Source Codes and Dataset
The code is integrated to
the iLab Neuromorphic Vision
C++ Toolkit. In order to gain code access, please follow the
download instructions there.
Special instruction to access the
gist code can be found
here.
The dataset can be found here.
Introduction
Significant number of mobile-robotics approaches addresses this
fundamental problem by utilizing sonar, laser, or other range sensors
[Fox1999,Thrun1998a]. They are particularly effective indoors due to
many spatial and structural regularities such as flat walls and narrow
corridors. In the outdoors, however, these sensors become less robust
given all the protrusions and surface irregularities
[Lingemann2004]. For example, a slight change in pose can result in
large jumps in range reading because of tree trunks, moving branches,
and leaves.
These difficulties with traditional robot sensors have prompted
research towards vision. Within Computer Vision, lighting (especially
in the outdoors), dynamic backgrounds, and view-invariant matching
become major hurdles to overcome.
Object-based approaches [Abe1999,Thrun1998b] recognize physical
locations by identifying sets of pre-determined landmark objects (and
their configuration) known to be present at a location. This typically
involves intermediate steps such as segmentation, feature grouping,
and object recognition. Such layered approach is prone to carrying
over and amplifying low-level errors along the stream of
processing.
It should also be pointed out that this approach may
be environment-specific in that the objects are hand-picked as
selecting reliable landmarks is an open problem.
Region-based approaches [Katsura2003,Matsumoto2000, Murrieta-Cid2002]

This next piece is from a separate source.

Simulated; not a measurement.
{"material": "amorphous Ga₂O₃ on 3C-SiC", "family": "amorphous insulators on silicon, germanium and other cubic channels", "design": {"channel": "3C-SiC", "host": "Ga", "guest": null, "share": 0.2, "nitrogen": 0}, "what": "one periodic stack of amorphous Ga₂O₃ and 3C-SiC(001), with two interfaces", "formula": "Ga40C60O80Si70", "method": "A stack is periodic, with two abrupt interfaces on 3C-SiC(001), and has no native oxide, interlayer, hydrogen or fixed charge. Both of the channel's faces end in Si. The insulator has just enough extra anions to take the electrons of the faces' cut bonds. The insulator was melted and quenched between the faces by the learned potential PET-MAD, with every mass set to 25 u, under restraints that keep the channel whole, its back bonds free of anions, the anions apart and the film unpolarised. Then r²SCAN relaxed it for up to about eight steps at one k-point, with the channel's inner planes held, and lined up the two sides by the potentials at their atoms. The insulator's edges are medians over 6 cells of the glass alone, which PET-MAD quenched and r²SCAN relaxed. They are from PBE0 with 1/ε∞ of exact exchange, in one snapshot of PET-MAD's zero-point and 300 K vibrations. The channel's edges are HSE06's at r²SCAN's lattice, with the valence edge raised as spin–orbit coupling raises r²SCAN's. The code is our DFT code, but for the channel's lattice and spin–orbit shift and the glass's ε∞, which are VASP's.", "check_against_measurements": {"summary": "This method failed its check, against internal photoemission from one group on 12 channels and photoemission from seven groups on silicon. Between channels, a change in the insulator's conduction edge over the channel's valence edge was 0.68 eV off (root mean square), where 0.5 was allowed and predicting no change gives 0.70. A change of insulator was 0.69 eV off for electrons, against 0.64, and 0.87 for holes, against 0.92. Without silica, both were about twice as far off as predicting no change. Against internal photoemission, the conduction edges of insulators other than silica lay 0.5 eV too low on silicon, on average, and 0.5 eV too high on germanium. Barriers for holes were 0.7 eV too high on average, and Al₂O₃'s and HfO₂'s on silicon 0.9 to 2.3 eV too high. Nine of the alloy channels weren't compared, SiGe among them. The channel's gap, which the barrier for electrons subtracts, is unchecked, as are the density, the permittivity and the bonds.", "properties": {}}, "caveats": ["The potential feels no long-range field, and it sets where the ions near the interface end up, and so the interface's dipole. Melting eight pairs again in r²SCAN moved their mean barriers by up to 0.7 eV, and the standard errors leave that out.", "A stack has a gap if r²SCAN gives it over 0.3 eV at its one k-point. The others are averaged in, and the mean is unsound if they are the majority.", "By our own rule, a cell is partly crystallised if its cations' strongest Bragg peak is over half a perfect crystal's. Glassy ones have 0.15 to 0.4 of it, and some lie between.", "The hybrid's gaps of these glasses can miss those of real films by about 2 eV either way. Silica's is 9.9 eV against a measured 8.9 (Afanas'ev and Stesmans, 2000)."], "this_stack": {"electron_barrier_ev": -0.581, "hole_barrier_ev": 3.046, "r2scan_gap_at_one_k_point_ev": 1.085}, "mean_of_all_stacks": {"electron_barrier_ev": -0.382, "hole_barrier_ev": 2.847, "percent_with_a_gap": 100.0}, "partly_crystallised": false, "strongest_bragg_peak_of_the_cations": 0.203, "mean_atom_of_the_channel_faces": {"bonds_to_insulator_anions": 2.0, "bonds_to_insulator_cations": 0.0, "bonds_along_the_face": 0.0, "share_with_under_four_bonds": 0.0}, "largest_force_left_ev_angstrom": 0.089, "quench_ps": 14.7, "structure_from_learned_potential": {"lattice_angstrom": [[8.708, 4.354, 0.0], [-4.354, 8.708, 0.0], [0.0, 0.0, 31.173]], "sites_fractional": [["Si", 0.9831, 0.9954, 0.4141], ["Si", 0.2676, 0.1001, 0.4232], ["Si", 0.2014, 0.4014, 0.4178], ["Si", 0.4926, 0.4991, 0.4165], ["Si", 0.4242, 0.8102, 0.4188], ["Si", 0.7054, 0.9024, 0.415], ["Si", 0.631, 0.2048, 0.4196], ["Si", 0.9122, 0.3047, 0.4157], ["Si", 0.7772, 0.5921, 0.4149], ["Si", 0.0676, 0.6934, 0.4273], ["C", 0.2478, 0.249, 0.3847], ["C", 0.3511, 0.958, 0.3874], ["C", 0.4486, 0.6536, 0.3836], ["C", 0.5512, 0.3463, 0.3849], ["C", 0.6556, 0.0539, 0.3825], ["C", 0.7465, 0.7482, 0.3817], ["C", 0.8481, 0.4495, 0.382], ["C", 0.9498, 0.1511, 0.3815], ["C", 0.0447, 0.8408, 0.3858], ["C", 0.145, 0.5561, 0.3877], ["Si", 0.1009, 0.1997, 0.3482], ["Si", 0.1999, 0.8976, 0.3512], ["Si", 0.2963, 0.6038, 0.3505], ["Si", 0.4005, 0.2966, 0.35], ["Si", 0.4998, 0.0049, 0.35], ["Si", 0.597, 0.6999, 0.3478], ["Si", 0.6983, 0.3981,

uses segmented image regions and their relationships to form a
signature of a location. This requires robust segmentation of
individual regions, which is hard for unconstrained environment such
as a park where vegetation dominates.
Context-based approaches ([Renniger and Malik 2004],[Ulrich and
Nourbakhsh 2000],[Oliva and Torralba 2001],[Torralba 2003]), on the
other hand, bypass the above traditional processing steps and consider
the input image as a whole and extract a low-dimensional signature
that summarizes the image's statistics and/or semantics. One
motivation for such approach is that it is more robust solutions
because random noise, which may catastrophically influence local
processing, tends to average out globally.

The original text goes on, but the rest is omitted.